UNITED STATES

SECURITIES AND EXCHANGE COMMISSION

Washington, D.C. 20549

 

FORM 8-K

 

CURRENT REPORT

Pursuant to Section 13 or 15(d) of The Securities Exchange Act of 1934

 

Date of Report (Date of earliest event reported): June 30, 2020

 

LEADER CAPITAL HOLDINGS CORP.

(Exact name of registrant as specified in its charter)

 

Nevada   000-56159   47-1100063

(State or other jurisdiction

of incorporation)

 

(Commission

File Number)

 

(IRS Employer

Identification No.)

 

Room 2708-09, Metropolis Tower,

10 Metropolis Drive, Hung Hom, Hong Kong

   
(Address of principal executive offices)   (Zip Code)

 

Registrant’s telephone number, including area code: +852 3487 6378

 

N/A

(Former name or former address, if changed since last report.)

◆ **Exercise objective**: According to the Form 8-K above, what is the exact name of the registrant as specified in its charter?

◆ **Raw data**:
Relaxed surfaces of La2Mn4SiGeC2 (Amm2)

Miller indices refer to the conventional cell with roughly a = 7.3 Å, b = 4.0 Å, c = 11.2 Å. A slab's termination, or an adsorbate's site, needn't be the most stable one. Unless it was free, the lattice is the bulk crystal's, which may come from another functional.

A (211) slab (10 C, 5 Ge, 10 La, 20 Mn and 5 Si atoms, net moment 0.7 μB), relaxed in r2SCAN with the first 14 atoms held:
50
Lattice="6.0109 0 0 2.5113 10.4784 0 0 0 27.556" pbc="T T F"
Ge 3.144 8.664 11.794
Mn 1.782 6.487 11.878
Mn 2.981 4.177 13.059
Si 1.64 2.043 13.196
La 4.906 6.801 13.685
Mn 4.236 10.047 13.68
C 4.751 4.064 13.796
C 6.006 9.311 13.804
La 4.614 1.331 13.919
Mn 7.793 8.612 13.972
Ge 1.888 6.083 14.413
Mn 6.537 3.907 14.497
Mn 1.725 1.596 15.678
Si 2.895 9.942 15.815
Mn 5.432 9.168 8.016
Si 4.054 7.143 8.113
La 4.922 1.436 8.48
Mn 4.241 4.718 8.522
C 5.991 3.892 8.595
La 7.078 6.429 8.642
C 7.301 9.163 8.612
Mn 1.763 3.246 8.821
Ge 1.88 0.747 9.091
Mn 3 9.052 9.265
Mn 4.244 6.76 10.493
Si 2.878 4.657 10.599
Mn 2.973 2.142 11.04
C 4.745 1.417 11.108
C 6.002 6.632 11.139
La 6.158 9.384 11.099
Mn 0.541 0.718 11.312
La 5.857 3.898 11.33
La 3.667 4.224 16.278
Mn 2.985 7.467 16.323
C 3.494 1.488 16.457
C 4.766 6.717 16.496
La 5.875 9.229 16.498
Mn 6.546 6.026 16.6
Ge 6.649 3.467 17.013
Mn 5.274 1.311 17.099
Mn 3.012 9.519 18.279
Si 7.648 7.403 18.445
Mn 1.761 4.942 18.809
La 2.441 1.676 18.945
C 3.52 4.249 19.017
C 4.71 9.425 18.974
Mn 5.268 3.415 19.139
La 4.595 6.706 19.132
Ge 5.48 0.942 19.593
Mn 6.582 9.37 19.556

◆ **Answer to the exercise**: LEADER CAPITAL HOLDINGS CORP.